Date of Graduation

2017

Document Type

Dissertation

Degree Type

PhD

College

Eberly College of Arts and Sciences

Department

English

Committee Chair

Ryan Claycomb

Committee Co-Chair

Lara Farina

Committee Member

Kirk Hazen

Committee Member

Vera Tobin

Committee Member

Lisa Weihman

Abstract

This project brings together methodologies from sensory and cognitive approaches to literature to posit that Conceptual Metaphors of Readings mediate the experience of readers with fiction and provide an organizing framework for scholars and readers alike to consider the diverse sensory and cognitive phenomena that are used to describe the experience of reading. These conceptual metaphors are culturally and historically developed and can be used in combination with each other by authors to achieve desired effects on readers; however, there are clear patterns in metaphor blends. I demonstrate the robustness of this framework by analyzing metafictional readers, scenes of reading, and reader/writer relationships within nine metafictional novels of the modern, postmodern, and contemporary periods. In particular, I locate the figure of the metafictional reader in works of fiction as a cipher through which the actual reader presses and exerts herself and her reading practices in configuring her own experience of a text. Due to the sophisticated interplay of convention and novelty at work, the metafictional reader should be understood as an embodied metaphor of reading in which the author explores, with the actual reader in tow, an original conception of reading through a familiar configuration: the reading self.
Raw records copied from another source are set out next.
Surrogate-model predictions

| Formula | Space group | System | Method | Result |
|---|---|---|---|---|
| diamond-cubic Ge | - | complex of interstitial hydrogen and a nitrogen interstitial | surrogate HSE06 | pair binding energy (H_i(+1) + N_i(-1) → H_i–N_i(0)) 2.24 eV |
| wurtzite GaN | P63mc | Be on Ga's site next to Nb on Ga's site | ML-HSE06 | complex binding energy with E_F at mid-gap 1.11 eV |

Rough figures, taken from calculations and perturbed at random.

When the gold–vacancy pair moving on the titanium sublattice in rock salt titanium nitride is treated with approximate r²SCAN, the migration energy (E$_{m}$) for three-dimensional transport is about 4.30 eV.
Within approximate r²SCAN, the binding energy of the solute-vacancy pair (positive when bound) for the molybdenum–vacancy pair moving on the tungsten sublattice in bcc tungsten comes to about 0.0 eV.
We report the approximate r²SCAN metastable (0/-1) thermodynamic transition level above the valence band edge for Nb on Hf's site next to Sn on Hf's site in monoclinic HfO2 (P21/c) as about 3.5 eV.
For Si$_{0.5}$Ge$_{0.5}$ on (111) Si with Al substitution for either Ge or Si at the interface (areal density 0.65 × 10¹⁴ cm⁻²) (remark: the alloy is an ordered stand-in), the energy to transfer the dopant from the Si$_{0.5}$Ge$_{0.5}$ interior to the interface expected from approximate r²SCAN is about 0.0 eV.
We report the approximate HSE metastable (-1/-2) thermodynamic transition level below the conduction band edge for a pair made of an interstitial hydrogen atom and an interstitial hydrogen atom in cuprite cuprous oxide (remark: the host may rearrange around H_i–H_i(-2)) as about 0.31 eV.
[approximate HSE] The (+3/0) thermodynamic transition level above the valence band edge for a pair made of a niobium dopant on a hafnium site and a nitrogen dopant on an oxygen site in monoclinic hafnium oxide is about 2.0 eV.
Entry for a pair made of a magnesium dopant on a gallium site and an indium dopant on a gallium site in cubic gallium arsenide: approximate HSE E$_{b}$ for neutral defects (energy cost of separating the pair) = about 0.11 eV.
Evaluating the CBM of AlN relative to GaN for the junction between the AlN layer and the underlying (0001)-oriented GaN with approximate HSE gives about 1.36 eV.
For the activation barrier for 3D migration (upper bound) for beryllium hopping between interstitial positions in tetragonal tin monoxide (charge state +2), the approximate r²SCAN value is 2.19 eV.
Approximate r²SCAN E$_{b}$ for N$_{\mathrm{O}}^{•}$ + N$_{\mathrm{O}}^{••}$ ⇌ (N$_{\mathrm{O}}$–N$_{\mathrm{O}}$)$^{•••}$ (energy cost of separating the pair) for N on O's site next to N on O's site in monoclinic ZrO2 (P21/c): 3.9 eV.
For reference, the approximate HSE (+1/0) thermodynamic transition level above the valence band edge for a vacancy of Ga next to interstitial H in wurtzite GaN (P63mc) is about 0.90 eV.
Property: energy of the highest-lying transition state in which the impurity atom moves; system: In migration by the vacancy mechanism in HfO2 (Pca21, polar orthorhombic, on Hf's site, paired with a vacancy of Hf, charge -5) (remark: The guest and the vacancy have formal charges of one sign, so they may repel, and be kept together only by the definition; The r2SCAN search in 96 sites also met a path whose top is at only about 2.2 eV); approximate r²SCAN value: about 2.9 eV.
We report the approximate HSE06 + spin-orbit coupling CBM of InAs$_{0.8125}$P$_{0.1875}$ relative to InAs for the InAs/InP$_{0.1875}$As$_{0.8125}$ heterojunction on a (001) InAs$_{0.8125}$P$_{0.1875}$ substrate as about 0.2 eV.

Machine-learning estimates, not calculations

According to ML-estimated HSE06, O on F's site next to interstitial N in fluorite CaF2 (remark: shallow levels aren't counted) has a CBM-referenced depth of ε(0/-1) of 4.29 eV.
At the ML-HSE06 level, a complex of As replacing an O atom and interstitial F in α-Al2O3 shows a fixed-charge binding energy for As_O(+2) + F_i(0) → As_O–F_i(+2) of 2.94 eV.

Calculated results with some random noise added

At the approximate HSE06 level, a V_N vacancy in β-Si3N4 shows a depth of the +1/0 level below the CBM of 2.69 eV.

These calculated values have been blurred a little, so none is exact

| Compound | Space group | Case | Functional | Remark | Result |
|---|---|---|---|---|---|
| monoclinic HfO2 | P21/c | Sr on Hf's site next to interstitial Cu | approximate HSE06 | the host may rearrange around Sr_Hf(0) | binding energy with pair and constituents neutral 5.9 eV |
| β-Ga2O3 | - | Be on Ga's site next to Ti on Ga's site | approximate HSE06 | - | fixed-charge binding energy (q = +1) 0.34 eV |
| monoclinic ZrO2 | - | O vacancy paired with Si substituting for Zr at nearest-neighbour distance | approximate HSE06 | - | binding energy (positive if they attract) (Fermi level at mid-gap) 1.57 eV |
| α-quartz SiO2 | - | C on O's site next to C on Si's site | approximate HSE06 | C_O–C_Si(+4) may not be converged; the host may rearrange around C_O–C_Si(+4) | transition level above valence band (+4/+2) -0.3 eV |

Estimated by a model fitted to DFT

- cubic TiW(100) [bcc (100)]/W(110) (Im-3m): estimated r2SCAN+rVV10 ideal work of separation 4.97 J/m²
- Ba(110)/Nb-terminated 211 MAX-type Nb2AlC(0001) interface: estimated r2SCAN+rVV10 (remark: this method has passed no lab check, and failed one on pairs that react) ideal work of separation 2.03 J/m²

Estimated by a model fitted to DFT

Calculations on a nearest-neighbor Y_Ga–Na_Ga pair in GaAs with estimated DFT-HSE06 yield a binding energy (positive if they attract) (between neutral defects) of 0.15 eV.

Calculations on a nearest-neighbor Pt_Si–Ba_Ge pair in zinc-blende SiGe (an ordered alloy) with ML-DFT-HSE06 yield a binding energy (positive if they attract) (Fermi level at the valence band's top) of 1.01 eV.

With ML-DFT-HSE06, we obtain for a nearest-neighbor Niᵢ–Y_Al pair in alpha-Al₂O₃ [R3̄c, no. 167] a binding energy (positive if they attract) (Fermi level at mid-gap) of 0.21 eV.

Calculations on a defect pair of vanadium at the Si position and S at the Si position in 4H-SiC with estimated DFT-HSE06 yield a binding energy (positive if they attract) (between neutral defects) of 1.29 eV.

Surrogate-model predictions

We ran ML-predicted r2SCAN+rVV10 on rhombohedral Pt2Te3(0001) covered by cementite-type Cr3C(001) and found that its ideal work of separation (W_sep) is 2.32 J m-2.

We ran ML-predicted r2SCAN+rVV10 on hexagonal NiAs(10-10) covered by α-V2C(010) and found that its ideal work of separation (W_sep) is 2.84 J m-2.

When rhombohedral Ti2O3(11-20) covered by tetragonal CoSn2(101) is calculated with ML-predicted r2SCAN+rVV10, the ideal work of separation (W_sep) is 1.02 J m-2.

We ran ML-predicted r2SCAN+rVV10 on tetragonal TaP(101) covered by rock-salt ErAs(100) and found that its ideal work of separation (W_sep) is 1.74 J m-2.

We ran ML-predicted r2SCAN+rVV10 on rhombohedral PrAlO3(10-14) covered by brownmillerite-type Ca2Al2O5(010) and found that its ideal work of separation (W_sep) is 2.69 J m-2.

We ran ML-predicted r2SCAN+rVV10 on α-ThSiO4(100) covered by hexagonal Ru(10-11) (remark: this method failed a lab check: work of separation) and found that its ideal work of separation (W_sep) is 1.33 J m-2.

When trigonal GeO2(01-11) covered by hexagonal Nb3Se4(10-10) is calculated with ML-predicted r2SCAN+rVV10 (remark: this method failed a lab check: work of separation), the ideal work of separation (W_sep) is 1.85 J m-2.

When tetragonal Ti5Si4(001) covered by tetragonal CuAu(101) is calculated with ML-predicted r2SCAN+rVV10, the ideal work of separation (W_sep) is 3.08 J m-2.

We ran ML-predicted r2SCAN+rVV10 on Fm-3m Ir(111) on P63mc BeO(0001)A (remark: this method failed a lab check: work of separation) and found that its ideal work of separation (W_sep) is 1.91 J m-2.

We ran ML-predicted r2SCAN+rVV10 on tetragonal Ta4N5(001) covered by tetragonal W5Si3(100) and found that its ideal work of separation (W_sep) is 2.39 J m-2.

When monoclinic SrGa4O7(100) covered by AuCu3-type TmIn3(111) is calculated with ML-predicted r2SCAN+rVV10 (remark: this method failed a lab check: work of separation), the ideal work of separation (W_sep) is 1.96 J m-2.

When tetragonal NdOBr(001) covered by cubic LaMg(111) is calculated with ML-predicted r2SCAN+rVV10 (remark: this method failed a lab check: work of separation), the ideal work of separation (W_sep) is 0.53 J m-2.

When cubic SiGe(110) covered by monoclinic BiO2(100) is calculated with ML-predicted r2SCAN+rVV10, the ideal work of separation (W_sep) is 1.86 J m-2.

When Fm-3m Au(110) on Im-3m Na(110) is calculated with ML-predicted r2SCAN+rVV10, the ideal work of separation (W_sep) is 1.86 J m-2.

We ran ML-predicted r2SCAN+rVV10 on I-43m Pd16S7(110) on Fm-3m Pb(110) and found that its ideal work of separation (W_sep) is 2.21 J m-2.

When tetragonal CdSnP2(110) covered by tetragonal TaP(001) is calculated with ML-predicted r2SCAN+rVV10 (remark: this method failed a lab check: work of separation), the ideal work of separation (W_sep) is 3.26 J m-2.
Machine-learning estimates, not calculations

Ni(111) (Fm-3m) deposited on BaAl₂O₄(0001) (P6₃22) | ML-r²SCAN+rVV10 (remark: this method failed a lab check: work of separation) | separation work: 1.2 J/m²
NiMnSb(111) (F-43m) deposited on Nb₆C₅(110) (C2/m) | ML-r²SCAN+rVV10 | separation work: 3.8 J/m²
Fd-3m Bi2Ir2O7(100) on Fm-3m InTe(100) | ML-r²SCAN+rVV10 | separation work: 1.38 J/m²
InBi(001) (P4/nmm) deposited on LiTa₃O₈(010) (C2/c) | ML-r²SCAN+rVV10 (remark: this method failed a lab check: work of separation) | separation work: 0.46 J/m²
HgPo(100) (Fm-3m) deposited on TiGe₂(010) (Fddd) | ML-r²SCAN+rVV10 | separation work: 1.18 J/m²
Ni₃Se₂(11-20) (R32) deposited on PbTiO₃(210) (P4mm) | ML-r²SCAN+rVV10 (remark: this method failed a lab check: work of separation) | separation work: 1.68 J/m²
N-ended Ta₂N(11−21) (ε-Fe2N structure) covered by Nb(110) | ML-r²SCAN+rVV10 (remark: this method has passed no lab check, and failed one on pairs that react) | ideal work of separation (W_sep): 3.83 J/m²
Ti₂O(01-11) (P-3m1) deposited on TiAl(101) (P4/mmm) | ML-r²SCAN+rVV10 | separation work: 3.19 J/m²
Bi₂O₂Se(101) (I4/mmm) deposited on YCuS₂(100) (Pnma) | ML-r²SCAN+rVV10 | separation work: 0.89 J/m²
YZn(100) (Pm-3m) deposited on LuPd(100) (Pm-3m) | ML-r²SCAN+rVV10 | separation work: 3.49 J/m²
HoTl(110) (Pm-3m) deposited on Al₂O₃(01-12) (R-3c) | ML-r²SCAN+rVV10 (remark: this method failed a lab check: work of separation) | separation work: 1.45 J/m²
Fm-3m NbN(100) on Pbcn Rh2S3(001) | ML-r²SCAN+rVV10 (remark: this method failed a lab check: work of separation) | separation work: 1.75 J/m²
Machine-learning estimates, not calculations

{"formula": "monoclinic HfO2", "case": "nearest-neighbour pair of W substituting for Hf and an interstitial Mn atom", "xc": "ML-HSE06", "neutral complex dissociation energy [eV]": 0.54}
{"formula": "wurtzite AlN", "sg": "P63mc", "case": "nearest-neighbour pair of Y substituting for Al and K occupying one Al site", "xc": "surrogate HSE06", "binding energy (positive if they attract) (Fermi level at mid-gap) [eV]": 0.06}
{"formula": "SiGe, ordered as zinc blende (the real alloy is random)", "case": "N_i-Si_i complex", "xc": "surrogate HSE06", "fixed-charge binding energy (q = -1) [eV]": 1.52}
{"formula": "β-Ga2O3", "case": "Li replacing a Ga atom next to Nb substituting for Ga", "xc": "estimated HSE06", "charge-neutral pair binding energy [eV]": 5.52}
{"formula": "4H-SiC", "case": "Cl in place of one Si atom next to Sc substituting for Si", "xc": "surrogate HSE06", "pair binding energy for a Fermi level at the valence band's top [eV]": 1.08}
{"formula": "wurtzite GaN", "case": "Nb occupying one Ga site directly beside one C atom in place of a host N atom", "xc": "ML-predicted HSE06", "fixed-charge binding energy (q = 0) [eV]": 0.81}
{"formula": "CuAu-I ordered InGaAs2", "sg": "P-4m2", "case": "sodium replacing a gallium atom next to the arsenic vacancy, an ordered alloy", "xc": "ML-predicted HSE06", "binding energy of the pair in charge state +1 [eV]": 1.33}
{"formula": "θ-Al2O3", "case": "complex of As at an Al site and a Ge_Al substitution", "xc": "estimated HSE06", "pair binding energy for a Fermi level at mid-gap [eV]": 0.06}
{"formula": "germanium", "case": "Mg on Ge's site next to Sn on Ge's site", "xc": "ML-HSE06", "complex binding energy for total charge -2 [eV]": -0.1}
{"formula": "monoclinic ZrO2", "sg": "P21/c", "case": "nearest-neighbour pair of W on the Zr sublattice and Nb occupying one Zr site", "xc": "ML-predicted HSE06", "binding energy of the complex formed via Nb_Zr(+1) + W_Zr(+2) → Nb_Zr–W_Zr(+3) [eV]": -0.14}
{"formula": "bixbyite In2O3", "sg": "Ia-3", "case": "complex of Hf on the In site and a Mn_i interstitial", "xc": "ML-predicted HSE06", "binding energy evaluated at mid-gap [eV]": -0.74}
{"formula": "periclase (MgO)", "case": "Cl_O-Zn_Mg pair", "xc": "ML-predicted HSE06", "binding energy (positive if they attract) (Cl_O(+1) + Zn_Mg(+1) → Cl_O–Zn_Mg(+2)) [eV]": -0.01}
{"formula": "silicon", "case": "Au substituting for Si paired with a Cl interstitial", "xc": "surrogate HSE06", "binding energy of the complex formed via Au_Si(+1) + Cl_i(+1) → Au_Si–Cl_i(+2) [eV]": 0.67}
{"formula": "cubic BN", "case": "complex of Ge in place of one B atom and interstitial Be", "xc": "ML-HSE06", "fixed-charge binding energy (q = -1) [eV]": 1.68}
{"formula": "HfZrO4", "sg": "Pc", "case": "first-neighbour pair formed by F on the O sublattice and the B_Zr substitutional defect, an ordered alloy", "xc": "ML-predicted HSE06", "binding energy (Fermi level at mid-gap) [eV]": 0.82}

Calculated results with some random noise added

formula; system; theory; remark; pairing energy (isolated defects minus complex) for B_Al^{×} + B_Al^{×} + 2 e⁻ ⇌ (B_Al–B_Al)′′ [eV]
AlN; B-for-Al substitution next to a B-for-Al substitution; approximate DFT-HSE06; some electrons of B_Al–B_Al(-2) may be the host's own; 1.38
Surrogate-model predictions

compound & theory & remark & work of separation W_sep [J/m^2] \\
\hline
Fm-3m LuS(100) on I41/amd YSi2(001) & ML-estimated r2SCAN+rVV10 & - & 1.87 \\
R-3 MnTiO3(0001) covered by P6_3/mmc BN(0001) & ML-estimated r2SCAN+rVV10 & - & 0.47 \\
Im-3m Fe(110) covered by Fd-3m LiGa(111) & ML-estimated r2SCAN+rVV10 & - & 2.35 \\
P6_3/mmc BN(0001) covered by P2_12_12_1 GeF2(101) & ML-estimated r2SCAN+rVV10 & - & 0.23 \\
Fm-3m Rb2TeCl6(110) covered by F-43m ZnTe(110) & ML-estimated r2SCAN+rVV10 & - & 0.32 \\
Pm-3m BaMoO3(111) covered by Fm-3m Au(111) & ML-estimated r2SCAN+rVV10 & - & 2.71 \\
Fm-3m Ag(111) covered by Pm-3m TbHg(110) & ML-estimated r2SCAN+rVV10 & - & 2.1 \\
I4/mcm V5Si3(110) on Pm-3m YZn(100) & ML-estimated r2SCAN+rVV10 & - & 3.41 \\
interface between Sb(0001) and YB-ended YB2(11−21) & ML-estimated r2SCAN+rVV10 & this method has passed no lab check, and failed one on pairs that react & 0.91 \\
R3m MoS2(0001) on Pm-3m SrTiO3(100) & ML-estimated r2SCAN+rVV10 & - & 0.52 \\
I4/mcm Nb5Ge3(110) covered by Pm-3m FeNi3(100) & ML-estimated r2SCAN+rVV10 & - & 4.84 \\
Pm-3m TmIn3(100) covered by Pnma HfSi(001) & ML-estimated r2SCAN+rVV10 & - & 2.15 \\
Fm-3m Li2Te(111) covered by P2_1/m PbTi3O7(001) & ML-estimated r2SCAN+rVV10 & - & 0.69 \\
P6/mmm BaAg5(0001) on P6/mmm ThNi2(10-11) & ML-estimated r2SCAN+rVV10 & - & 2.08 \\
interface between CuPd(110) and OsO2(110) & ML-estimated r2SCAN+rVV10 & this method has passed no lab check, and failed one on pairs that react & 1.87 \\
P42/mnm ZnF2(110) on F-43m YPtSb(110) & ML-estimated r2SCAN+rVV10 & - & 1.37 \\
Fd-3m MgAl2O4(110) covered by Pm-3m SrHg(110) & ML-estimated r2SCAN+rVV10 & this method failed a lab check: work of separation & 1.17 \\
Pca2_1 HfO2(110) covered by P6_3/mmc Os(0001) & ML-estimated r2SCAN+rVV10 & this method failed a lab check: work of separation & 2.04 \\
I-43d Sc4C3(110) covered by Pm-3m RuAl(110) & ML-estimated r2SCAN+rVV10 & this method failed a lab check: work of separation & 2.39 \\
Im-3m Na(100) covered by P-6m2 ZrTe(10-10) & ML-estimated r2SCAN+rVV10 & - & 0.66 \\
Fm-3m Co2MnSn(111) on I4/mcm Ta2Ni(110) & ML-estimated r2SCAN+rVV10 & - & 5.41 \\
Cmcm YGe(111) covered by Pmmn Cu3Sn(100) & ML-estimated r2SCAN+rVV10 & - & 1.8 \\
Pnnm CaCl2(010) covered by Fm-3m TiC(100) & ML-estimated r2SCAN+rVV10 & this method failed a lab check: work of separation & 0.37 \\
I4_1/amd TbPO4(100) covered by Fm-3m Rb2PtCl6(111) & ML-estimated r2SCAN+rVV10 & - & 0.51 \\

Estimated by a model fitted to DFT

We ran ML-predicted HSE06 on the Nᵢ-Fe_{Al} complex in aluminum nitride (AlN) and found that its pair binding energy for Fermi level at the valence band maximum (energy cost of separating the pair) is 0.11 eV.

We ran ML-HSE06 on the V_{Si}-Sn_{Si} complex in 4H-silicon carbide and found that its pair binding energy for (Sn_{Si}-V_{Si})× formed from Sn_{Si}× + V_{Si}× (energy cost of separating the pair) is 0.15 eV.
Machine-learning estimates, not calculations

Crystal  Space group  Case  Method  Remark  Result
SiC  F-43m  F migration by the interstitial mechanism, 3C, charge +1  estimated HSE06  -  migration energy 2.63 eV
orthorhombic HfO₂  Pca2₁, orthorhombic  complex of vanadium in an interstitial position and Fe on the Hf site  ML-predicted HSE06  shallow levels aren't counted  ε(+1/0) − E_v 3.24 eV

Surrogate-model predictions

Compound	Method	Remark	Work of separation [J m⁻²]
P4/mmm K2PdCl4(111) on Pnnm CaBr2(110)	ML-r²SCAN+rVV10	-	0.3
Fm-3m CaO(100) on Fm-3m LaP(100)	ML-r²SCAN+rVV10	-	0.59
MgSiN2(100) with a Pd(001) overlayer	ML-r²SCAN+rVV10	this method failed its lab check	2.44
Nb3Si2(100) covered by Ti5Si4(101)	ML-r²SCAN+rVV10	-	4.08
Ti5Al2C3(0001) covered by Na(110)	ML-r²SCAN+rVV10	-	1.23
In6S7(001) covered by Ba4Sb2O(101)	ML-r²SCAN+rVV10	-	0.89
GaPO4(01−12) with a V(110) overlayer	ML-r²SCAN+rVV10	this method failed a lab check: a work of adhesion's change between two substrates	2.43
Im-3m Ta(110) on Pm-3m HoMg(100)	ML-r²SCAN+rVV10	-	2.94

Surrogate-model predictions

ZrO2 (P42/nmc), Zn substituting Zr and migrating via a Zr vacancy in the -6 charge state, tetragonal
functional: ML-predicted HSE06
diffusion barrier: 2.58 eV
Estimates for ideal, clean interfaces

| compound | functional | remark | work of separation per unit area [J/m^2] |
|---|---|---|---|
| R-3c Cr2O3(10-11) on P2/c ZnWO4(010) | ML-estimated r2SCAN+rVV10 | - | 0.8 |
| film of CaTi2O4(001) on ScB12(110) | ML-estimated r2SCAN+rVV10 | - | 2.48 |
| P63/mmc Ru(0001) on Pnnm RuSb2(101) | ML-estimated r2SCAN+rVV10 | this method failed a lab check: work of separation | 2.97 |
| film of Ni(110) on YZn(100) | ML-estimated r2SCAN+rVV10 | - | 4.4 |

Machine-learning estimates, not calculations

| Compound | Functional | Work of separation [J/m²] |
|---|---|---|
| P4/mbm V3B2(100) on P4/nmm ZrSiSe(001) | ML-predicted r²SCAN+rVV10 | 1.78 |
Estimated by a model fitted to DFT

When indium incorporated on the aluminum sublattice adjacent to tin incorporated on the aluminum sublattice in α-alumina is calculated with estimated DFT-HSE06, the binding energy (In_Al^{×} + Sn_Al^{•} ⇌ (In_Al-Sn_Al)^{•}, positive = bound) is 0.03 eV. When a vacancy of O next to interstitial Cu in monoclinic ZrO2 (P21/c) is calculated with estimated DFT-HSE06 (remark: shallow levels aren't counted), the trap level Et − Ev (1+/0) is 4.62 eV. We ran estimated DFT-HSE06 on tin incorporated on the lanthanum sublattice adjacent to the manganese interstitial in rhombohedral lanthanum aluminate (No. 167) (remark: shallow levels aren't counted) and found that its trap level Et − Ev (1+/0) is 3.64 eV. When germanium incorporated on the tungsten sublattice adjacent to tantalum incorporated on the tungsten sublattice in 2H-tungsten diselenide (No. 194) is calculated with ML-estimated DFT-HSE06, the binding energy (neutral pair from neutral constituents, positive = bound) is 0.01 eV.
The following values are all machine-learning estimates of the named functional's results, rather than calculations or measurements. Some random noise has been added.

The ML-predicted DFT (r2SCAN) prediction for the work of separation (relaxed separated slabs minus the joined interface, per unit area, with the impurity on its preferred side) of the interface between TiN(001) and CoSi(110) containing O at 0.42 monolayer coverage (remark: not checked against measurements) is 1.2 J/m².
The entry for the CuZn(110)/ZrN(001) junction incorporating N at 5.3 atoms per nm² (remark: this method has passed no lab check, and failed one on pairs that react) records the ML-predicted r²SCAN+rVV10 film-substrate work of separation (including relaxation, with the impurity remaining on the surface where it is more stable) as about 2.6 J/m².
Property: relaxed adhesion energy (work per area to split the interface, minimized over which surface keeps the impurity); system: the NiAl(110)/Y-terminated YB2(11-21) interface with 4.9 atoms of S per square nanometre (remark: this method has passed no lab check, and failed one on pairs that react); ML-predicted r²SCAN+rVV10 value: 0.9 J/m².
ML-predicted r²SCAN+rVV10 predicts the relaxed separation work for AlN(10-10) covered first with Mn at 4.9 atoms per nm² and then with Al(111) (remark: this method failed its lab check) to be 2.15 J/m².
When the Cu(111)/Sr2TiO4(001) interface with F at 1 monolayer coverage (remark: not checked against measurements) is treated with ML-predicted DFT (r2SCAN), the work of separation (relaxed separated slabs minus the joined interface, per unit area, with the impurity on its preferred side) is about 1.35 J/m².

Machine-learning estimates, not calculations

Q: What does surrogate HSE06 give for the nearest-neighbour pair of one N atom in an interstitial position and a single Na interstitial in monoclinic HfO2?
A: The binding energy associated with N_i(+1) + Na_i(+1) → N_i–Na_i(+2) is 0.02 eV.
Surrogate-model predictions

Within estimated r²SCAN+rVV10, a Nb3Al2C(110) [P4_132]/YGa2(11-20) [P6/mmm] stack is found to have a separation work of 2.84 J/m². a SiS2(100) [Ibam]/MgCl2(0001) [P-3m1] stack was studied in estimated r²SCAN+rVV10, where its separation work equals 0.11 J/m². Within estimated r²SCAN+rVV10, a Pd(100) [Fm-3m]/Pd2B(010) [Pnnm] stack is found to have a separation work of 3.28 J/m². Within estimated r²SCAN+rVV10, a TiSi2(021) [Cmcm]/LaCuO3(10-14) [R-3c] stack is found to have a separation work of 3.17 J/m². Pb(111) on KMgF3(110) (cubic perovskite structure) was studied in estimated r²SCAN+rVV10 (remark: this method failed a lab check: a work of adhesion's change between two substrates), where its ideal work of separation (W_sep) equals 0.32 J/m². Im-3m Nb(110) on Im-3m Li(100) was studied in estimated r²SCAN+rVV10, where its separation work equals 1.68 J/m². a LaNi2(111) [Fd-3m]/PrN(100) [Fm-3m] stack was studied in estimated r²SCAN+rVV10 (remark: this method failed a lab check: work of separation), where its separation work equals 1.57 J/m². Within estimated r²SCAN+rVV10, an InSe(0001) [R3m]/BAs(111)B [F-43m] stack is found to have a separation work of 0.27 J/m². a Tl(0001) [P6_3/mmc]/Nb2C(011) [Pnma] stack was studied in estimated r²SCAN+rVV10, where its separation work equals 1.73 J/m². Within estimated r²SCAN+rVV10, a PrMg(110) [Pm-3m]/YGe(111) [Cmcm] stack is found to have a separation work of 1.74 J/m². a HfW2(100) [Fd-3m]/SmSI(0001) [R-3m] stack was studied in estimated r²SCAN+rVV10 (remark: this method failed a lab check: work of separation), where its separation work equals 0.91 J/m². a CoGe2(111) [Cmce]/LaOF(001) [P4/nmm] stack was studied in estimated r²SCAN+rVV10 (remark: this method failed a lab check: work of separation), where its separation work equals 0.61 J/m². Within estimated r²SCAN+rVV10, a PdCu3(110) [Pm-3m]/ZrO2(001) [P4_2/nmc] stack (remark: this method failed a lab check: work of separation) is found to have a separation work of 1.28 J/m². a TiW(110) [Fd-3m] [bcc (110)]/TbZn(111) [Pm-3m] stack was studied in estimated r²SCAN+rVV10, where its separation work equals 3.12 J/m². Within estimated r²SCAN+rVV10, a FeNi3(110) [Pm-3m]/ZnSnF6(01-12) [R-3] stack (remark: this method failed a lab check: work of separation) is found to have a separation work of 0.84 J/m². a TaB(111) [Cmcm]/TiC(100) [Fm-3m] stack was studied in estimated r²SCAN+rVV10, where its separation work equals 3.35 J/m².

Although many metaphors of reading exist and have existed throughout literary history, in this project, I examine six that are especially relevant in contemporary works: (1) reading as an encounter with sensory bodies, (2) reading as journey, (3) reading as sexual intercourse, (4) reading as contact with the past, (5) reading as performance, and (6) reading as an encounter with nature. I organize these readings and combinations of metaphors according to four popularly touted abstract understandings of why readers read: (1) Reading as Connection, (2) Reading as Challenge, (3) Reading as Pursuit, and (4) Reading as Escape.